Section 3.1    Termination. This Agreement shall automatically terminate, without any notice or other action
on the part of any Party, upon the earliest to occur of the following: 
 (a)    the Effective Time; 

 (b)    the date upon which the Parties agree in writing to terminate
this Agreement; and 
 (c)    the date of earlier termination of the Transaction Agreement in accordance with its
terms; 
 provided, however, if this Agreement is terminated pursuant to the foregoing clause (a), Section 1.1(b)
and Section 1.1(c) shall survive in accordance with their terms. 

Section 3.2    Fiduciary Duties. Notwithstanding anything in this Agreement to the contrary, (a) Sponsor
makes no agreement or understanding herein in any capacity other than in Sponsor’s capacity as a record holder and/or beneficial owner of the SPAC Sponsor Shares and (b) to the extent applicable, nothing herein will be construed to limit
or affect any action or inaction by Sponsor or any representative of Sponsor serving as a member of the board of directors of SPAC or as an officer or employee of SPAC, in each case, acting in such person’s capacity as a director, officer or
employee of SPAC.

(What the exercise asks):
Answer these questions from the agreement excerpt:
(a) Which provisions survive if the agreement terminates upon the Effective Time?
(b) In what capacity does Sponsor make its agreement under Section 3.2?
(c) Does termination under Section 3.1 require notice by any Party?

(Record extracts):
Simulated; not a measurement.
{"material": "amorphous Sb₂₈Ge₁₉Te₃₂Se₂₁", "family": "infrared chalcogenide glasses", "design": {"base": "Te", "second": "Ge", "second_percent": 19, "third": "Sb", "third_percent": 28, "fourth": "Se", "fourth_percent": 21}, "nominal_atomic_percent": {"Ge": 19.0, "Sb": 28.0, "Se": 21.0, "Te": 32.0}, "method": "A learned potential (a NEP) cooled 6 melts of about 100 atoms (starting temperature 1200 K) at 0.7 K/ps, under 0.3 GPa, and another, PET-MAD, annealed them. r²SCAN+rVV10 then relaxed each glass's atoms and volume at 0 K. The melts were cooled under a load, which was chosen to bring six trial glasses near their measured densities. So fast a quench leaves more disorder than a real glass has, and the composition may really crystallise or unmix. VASP then calculated the cells in r²SCAN+rVV10 at one k-point, without spin. A learned potential proposes how the ions follow a strain or a field, and directions in which it slides are pinned. That can leave one cell's modulus a fifth too high. The moduli are Voigt's averages, an upper bound. Neighbours are counted within 0.4 Å of the sum of their covalent radii but not across four-membered rings, and their means are over the atoms. The mean bond length averages each kind of bond's median. The formation energy is from the elements' crystals and molecules, with no correction. The electrons' responses are plain r²SCAN's. The spectrum is of independent electrons on a finer mesh, with the empty bands raised by HSE06's shift. Tauc's line is fitted where α is 100,000 to 400,000 per cm. The index is at 1550 nm, from that spectrum alone. The index leaves out the defects' absorption, below the Tauc gap or under 0.25 eV in r²SCAN. A nearly gapless cell's index can be a fifth from the others'.", "check_against_measurements": {"summary": "Against measurements on chalcogenide films and glasses, this method's mean error, and its root-mean-square error in a change, were: density 3% low and 4% (32 cases, and 1 with no value); Young's modulus 14% low and 20% (32 cases); index 7% high and 11% (18 cases); dielectric constant κ 4% high and 24% (8 cases, and 2 with no value); Tauc gap 22% low and 29% (27 cases). Over amorphous materials of all sorts, they were 1% high and 2% for 50 bond lengths, and 1% high and 13% for 53 coordination numbers. Between like materials the Tauc gap did no better than predicting no change. There were too few cases to judge dielectric constant κ. No formation energy or thermal conductivity was compared.", "properties": {"density": {"bar": "met", "least_change_taken_as_resolved": "10%"}, "Young's modulus": {"bar": "missed, with an error in a change of 20%, against a bar of 13% and 44% for predicting no change", "least_change_taken_as_resolved": "22%"}, "refractive index": {"bar": "missed, with an error in a change of 11%, against a bar of 3.5% and 22% for predicting no change", "least_change_taken_as_resolved": "13%"}, "mean bond length": {"bar": "missed, with an error in a change of 2.7% among films, against a bar of 2% and 22% for predicting no change", "least_change_taken_as_resolved": "4%"}, "mean coordination number": {"bar": "missed, with an error in a change of 13% (15% among films), against a bar of 10% and 69% for predicting no change", "least_change_taken_as_resolved": "17%"}}, "failed": {"Tauc gap, between like materials": "an error in a change of 29%, against a bar of 9% and 24% for predicting no change"}}, "remarks": ["Tauc's line is fitted to the cells' mean r²SCAN spectrum of independent electrons, raised by that much, where α is 100,000 to 400,000 cm⁻¹."], "caution": "Some of these results are doubtful; see the notes after them.", "density_g_per_cm3": {"mean": 5.514, "standard_error": 0.043, "cells": 5}, "youngs_modulus_gpa": {"mean": 23.929, "standard_error": 1.248, "cells": 5}, "refractive_index": {"mean": 4.509, "standard_error": 0.092, "cells": 4}, "tauc_gap_ev": {"mean": 0.592, "standard_error": 0.058, "cells": 4}, "mean_coordination": {"mean": 2.796, "standard_error": 0.017, "cells": 5}, "mean_bond_length_angstrom": {"mean": 2.721, "standard_error": 0.007, "cells": 5}, "formation_energy_ev_per_atom": {"mean": -0.035, "standard_error": 0.002, "cells": 5}, "neighbours": {"Ge": {"Ge": {"number": 0.484, "median_distance_angstrom": 2.541}, "Sb": {"number": 0.358, "median_distance_angstrom": 2.721}, "Se": {"number": 1.337, "median_distance_angstrom": 2.439}, "Te": {"number": 1.421, "median_distance_angstrom": 2.69}}, "Sb": {"Ge": {"number": 0.243, "median_distance_angstrom": 2.721}, "Sb": {"number": 0.557, "median_distance_angstrom": 2.953}, "Se": {"number": 0.757, "median_distance_angstrom": 2.673}, "Te": {"number": 1.679, "median_distance_angstrom": 2.892}}, "Se": {"Ge": {"number": 1.21, "median_distance_angstrom": 2.439}, "Sb": {"number": 1.01, "median_distance_angstrom": 2.673}}, "Te": {"Ge": {"number": 0.844, "median_distance_angstrom": 2.69}, "Sb": {"number": 1.469, "median_distance_angstrom": 2.892}}}, "spectrum": {"note": "Near and below the gap it includes the defect states that so fast a quench leaves.", "photon_energy_ev": [0.1, 0.6, 1.1, 1.6, 2.1, 2.6, 3.1, 3.6], "epsilon_2": [0.0, 5.092, 7.437, 12.143, 15.516, 17.292, 16.824, 14.935]}, "notes_on_the_results": {"remarks": ["1 of the 6 melts ended with crystallites or stacked layers, and is left out.", "Cell 1 gave no response to a field. The electrons didn't reach self-consistency.", "Cell 2 gave no response to a field. Its ε∞ was very uneven or far too large, as a level in the gap can make it, and is left out.", "Cell 3 gave no response to a field. Its gap in r²SCAN is under 0.25 eV, which is too narrow for a finite field.", "Cell 4 gave no response to a field. Its ε∞ was very uneven or far too large, as a level in the gap can make it, and is left out.", "HSE06's highest filled and lowest empty levels at Γ, which may be a defect's, lie 0.80, 0.56, 0.36, 0.59 eV apart in the cells. It puts the six levels on each side of the gap 0.27 eV further apart, on average, than r²SCAN does.", "The cells' own indices are 4.443, 4.565, 4.318, 4.727, and those cells' mean density is 5.476 g/cm³.", "These cells' mean spectrum absorbs at the index's wavelength (α is about 40,000 cm⁻¹), so that figure is the real part."]}, "run_times": ["melt and quench on a learned NEP in LAMMPS, and an anneal on PET-MAD-S 1.6, 6 runs (100 atoms): 670 to 1,170 s each on 4 vCPUs (AMD EPYC, Intel Xeon).", "r²SCAN+rVV10 relaxation in VASP, 5 runs (100 atoms): 523 to 1,637 s each on 16 vCPUs (AMD EPYC, Intel Xeon).", "r²SCAN response to a field in VASP, with no result, 2 runs: 61 to 3,696 s each on 16 vCPUs (Intel Xeon).", "r²SCAN+rVV10 elastic constants in VASP, 5 runs (100 atoms): 773 to 1,243 s each on 16 vCPUs (AMD EPYC, Intel Xeon).", "HSE06 levels in VASP, 4 runs (100 atoms): 198 to 310 s each on 16 vCPUs (AMD EPYC).", "r²SCAN optical spectrum in VASP, 4 runs (100 atoms): 373 to 736 s each on 16 vCPUs (AMD EPYC, Intel Xeon).", "r²SCAN response to a field in VASP, 2 runs (100 atoms): 4,922 to 13,559 s each on 16 vCPUs (AMD EPYC, Intel Xeon).", "r²SCAN+rVV10 force constants in VASP, 2 runs (100 atoms): 452 to 760 s each on 16 vCPUs (AMD EPYC)."]}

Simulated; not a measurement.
{"formula": "BaCaSb4", "space_group": "Pm", "property": "optical response and colour of a metal", "method": {"name": "r²SCAN+rVV10", "program": "dft", "known_error": "In our tests on 21 metals, its reflectance near 633 nm missed the measured one by 4 percentage points in the median, but by 19 to 28 in copper, TiN and AuAl₂, and in an earlier test by 38 in VN."}, "notes": ["The spectrum is that of independent particles, without local fields or spin–orbit coupling. The free electrons' damping isn't calculated, but taken as 0.1 eV. The transitions between bands are smeared by 0.1 eV, and their lifetimes, which would smooth peaks and dips, are left out.", "A reflectance is a flat surface's at normal incidence, and the colour is that of its mirror reflection in daylight. They and ε are means over polarisations. The film is free-standing and has that mean ε, and the sunlight is AM1.5G. The sphere is far smaller than the wavelength, and a value for a range is a mean over photon energy. The dip is the lowest clear local minimum from 390 to 750 nm, and its place is only rough."], "caution": "The crystal's structure or ground state is in some doubt; see the notes after the results.", "values": {"unscreened_plasma_energy_of_free_electrons_eV": null, "polarisation_of_plasmon_and_onset": "none, as they are those of the mean ε", "lowest_plasmon_eV": null, "interband_onset_eV": null, "reflectance_percent": {"450 nm": 52, "550 nm": 49, "633 nm": 45, "650 nm": 45}, "permittivity_at_633_nm": {"ε1": 12, "ε2": 16}, "dip_in_reflectance": {"wavelength_nm": 660, "reflectance_percent": 45}, "interband_ε2": {"0.5 eV": 15, "0.75 eV": 11, "1 eV": 12, "1.25 eV": 18, "1.5 eV": 20, "2 eV": 16, "3 eV": 15, "5 eV": 6.9}, "colour_CIELAB": {"L*": 75, "a*": -3, "b*": -3, "C*": 4}, "sunlight_absorbed_by_an_opaque_piece_percent": 53, "daylight_through_a_10_nm_film_percent": 22, "width_of_hyperbolic_range_eV": 0.0, "absorption_of_a_small_sphere_in_water_um2_per_um3": {"400 to 700 nm": 11, "700 to 1350 nm": 3.2}, "mean_interband_ε2_from_800_to_2500_nm": 15}, "structure": {"cell": {"a": 4.88, "b": 4.291, "c": 9.515, "beta": 104.35}, "sites": [["Ba", "1a", 0, 0, 0], ["Ca", "1b", 0.1317, 0.5, 0.4329], ["Sb", "1a", 0.3671, 0, 0.7179], ["Sb", "1a", 0.601, 0, 0.3536], ["Sb", "1b", 0.5706, 0.5, 0.1421], ["Sb", "1b", 0.7432, 0.5, 0.6797]], "relaxed_in": "r²SCAN+rVV10", "starting_structure": "a calculated one from the Open Quantum Materials Database"}, "ground_state": {"method": "r²SCAN+rVV10", "program": "dft", "energy_above_hull_meV_per_atom": 20, "magnetic_order": "none"}, "notes_on_the_results": {"notes": ["In this method it is a semimetal, whose few free carriers depend on how the Fermi level is smeared. Their plasma energy comes out about 0.6 eV (0.9 along b, 0.4 nearly perpendicular to the bc plane and 0.3 at 5° from c), which is too rough to count as a value, and the plasmon gets none either.", "Up to 8 eV, the mean ε₂ of the transitions between bands has local peaks of 21 at 1.4 eV and 23 at 2.4 eV. It is already over 1 at 0.3 eV, the lowest energy that is looked at, so no onset is given.", "At 633 nm, by axis, ε is 10 + 24i along b, 12 + 12i perpendicular to the ab plane and 15 + 11i along a. Depending on the polarisation, the reflectance runs from 41 to 52%, a contrast of 11 points.", "The absorption of a small sphere of it in water has no strong, clear peak between 0.5 and 5 eV, but rises to 74 μm² per μm³ by 5 eV. The sphere's plasmon needs ε₁ near −3.5 and a small ε₂.", "From 2.50 eV to 4.51 eV, ε₁ is negative for one polarisation and positive for another. But to count as hyperbolic it has to be larger in size than ε₂ in both, and no such range is 0.05 eV wide. Within that stretch it comes nearest at 4.16 eV, where ε is −5.4 + 11i along b and 2.8 + 9.6i nearly perpendicular to the bc plane.", "The remaining notes are on the crystal's structure and ground state.", "The ground state's bands, in r²SCAN+rVV10, touch or overlap only slightly, and that functional can close a real gap."]}, "run_times": {"this_property": ["r²SCAN+rVV10 single point with independent-particle optics (6 atoms, 168 k-points, 103 bands, k·p interpolation between the k-points): 2.0 min on 4 vCPUs (AMD EPYC)."]}}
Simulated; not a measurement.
{"formula": "Cu2MgSiTeSe3", "space_group": "Cm", "property": "point defect", "of": {"defect": "N on Te's site"}, "method": {"name": "HSE06 supercell at one k-point, with the atoms held where r²SCAN left them after a search in PBEsol, and corrected for its size", "program": "VASP 6.6.1, with our DFT code for the band gap and the permittivities, and pydefect 0.10.1 for the correction"}, "notes": ["Charges from +1 to −1 were calculated, in a supercell of 48 atoms whose images lie 10.7 Å apart. There, at one mean-value k-point, away from Γ, VASP relaxed eight defect structures with PBEsol, and then, with r²SCAN, the best at each charge that the defect held. A relaxation stops, often at its first step in the second functional, once it is predicted to gain under 4 meV more in the first or 8 meV in the second, and that gain is counted. One that runs out of steps may have up to 50 meV left. The size correction (after Kumagai and Oba) uses a static permittivity of 9.5 to 10.0 by axis.", "Only the nearest neighbours are listed, so longer bonds may be left out.", "A shallow level's depth isn't the hybrid's own, since the model takes its mass and permittivity from the study in r²SCAN.", "The remaining notes are on the crystal's structure and ground state.", "r²SCAN puts Cu's and Ag's filled d levels too high, so such a compound's gap is typically 0.6 to 1.1 eV too narrow, and can close."], "caution": "Some of these results are doubtful; see the notes after them.", "values": {"host_band_gap_eV": 1.78, "stable_charges": [0, -1], "transition_levels": [{"charges": "0/-1", "above_valence_band_eV": 0.08, "below_conduction_band_eV": 1.7, "kind": "shallow acceptor"}]}, "structure": {"cell": {"a": 8.221, "b": 8.182, "c": 6.846, "beta": 125.95}, "sites": [["Cu", "4b", 0, 0.2374, 0], ["Mg", "2a", 0.4959, 0, 0.4671], ["Si", "2a", 0.9797, 0, 0.4823], ["Te", "2a", 0.3571, 0, 0.7535], ["Se", "2a", 0.885, 0, 0.7397], ["Se", "4b", 0.3611, 0.2746, 0.2292]], "relaxed_in": "r²SCAN", "starting_structure": "a calculated one from the Open Quantum Materials Database"}, "ground_state": {"method": "r²SCAN", "program": "our DFT code", "energy_above_hull_meV_per_atom": 49, "magnetic_order": "none"}, "notes_on_the_results": {"notes": ["VASP then ran HSE06 on two of the defect's structures and on the perfect cell, with the atoms held. Those are the states that were stable in r²SCAN or might become so, and the hybrid hasn't tested any other charge. The valence-band top is the perfect cell's highest level, moved by r²SCAN's step from its k-point to the true top, and the gap of 1.8 eV is HSE06's by our DFT code. These values leave out spin–orbit coupling, which narrows the ground state's gap by 0.04 eV.", "As the Fermi level rises through the gap, the defect's charge goes from 0 to −1. (0/−1) is shallow: no deeper state of its hole was found, and a hydrogen-like model with a calculated band mass of 0.56 free-electron masses binds it by roughly 0.08 eV. No positive state was found to be stable in the gap.", "Counting from the valence-band top, the study from r²SCAN's energies, in the same gap, has (0/−1) shallow, about 0.08 eV from the valence-band top by a hydrogen-like model.", "At a charge of −1, it has 1 Si at 1.70 Å, 2 Cu at 1.99 Å and 1 Mg at 2.06 Å, where Te had 1 Si at 2.51 Å, 2 Cu at 2.55 Å and 1 Mg at 2.79 Å, and lies 0.4 Å off the site, and 2 Cu atoms have moved 0.8 Å towards the defect's site.", "In HSE06 some of the charge is in a band at a charge of 0, so that state is left out.", "These further numbers aren't settled. A state at a charge of 0 isn't counted, since some of the charge is in a band. If it is counted, then by HSE06's own states, at 0 and −1, (0/−1) lies 0.10 eV above the valence-band top. The energy of so spread a hole depends on the cell. At its one k-point, the perfect crystal's highest filled level lies 0.19 eV below the valence-band top, and the hole gains up to 0.12 eV by exchange with itself."], "on_the_method": {"known_error": "Only two deep acceptors' levels were checked, which were 0.06 and 0.13 eV deeper than measured."}}, "run_times": {"this_property": ["Our DFT code, r²SCAN single point (8 atoms, 60 k-points): 10 s on 4 vCPUs (AMD EPYC).", "Our DFT code, HSE06 single point with band energies (8 atoms, 75 k-points, bands at 4 k-points): 1.7 min on 16 vCPUs (AMD EPYC).", "Our DFT code, r²SCAN single point with band energies (8 atoms, 5×5×5 k-mesh, bands at 4 k-points): 16 s on 4 vCPUs (AMD EPYC).", "Our DFT code, r²SCAN DFPT Γ-point phonons, permittivity and Born charges with their ground state (8 atoms, 128 k-points, 432-point k-mesh for the density and further k-points of its own for the field's response): 2.3 min on 16 vCPUs (AMD EPYC).", "pydefect, finite-size charge corrections, 8 runs: 2 to 4 s each on 4 vCPUs, summing to 28 s.", "Its runs, timed or not, include those on the perfect crystal, and the semilocal search for the defect's structures."]}}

(Answer for this exercise):
(a) Section 1.1(b) and Section 1.1(c) survive in accordance with their terms.
(b) Sponsor makes its agreement solely in its capacity as a record holder and/or beneficial owner of the SPAC Sponsor Shares.
(c) No. The agreement terminates automatically, without any notice or other action on the part of any Party.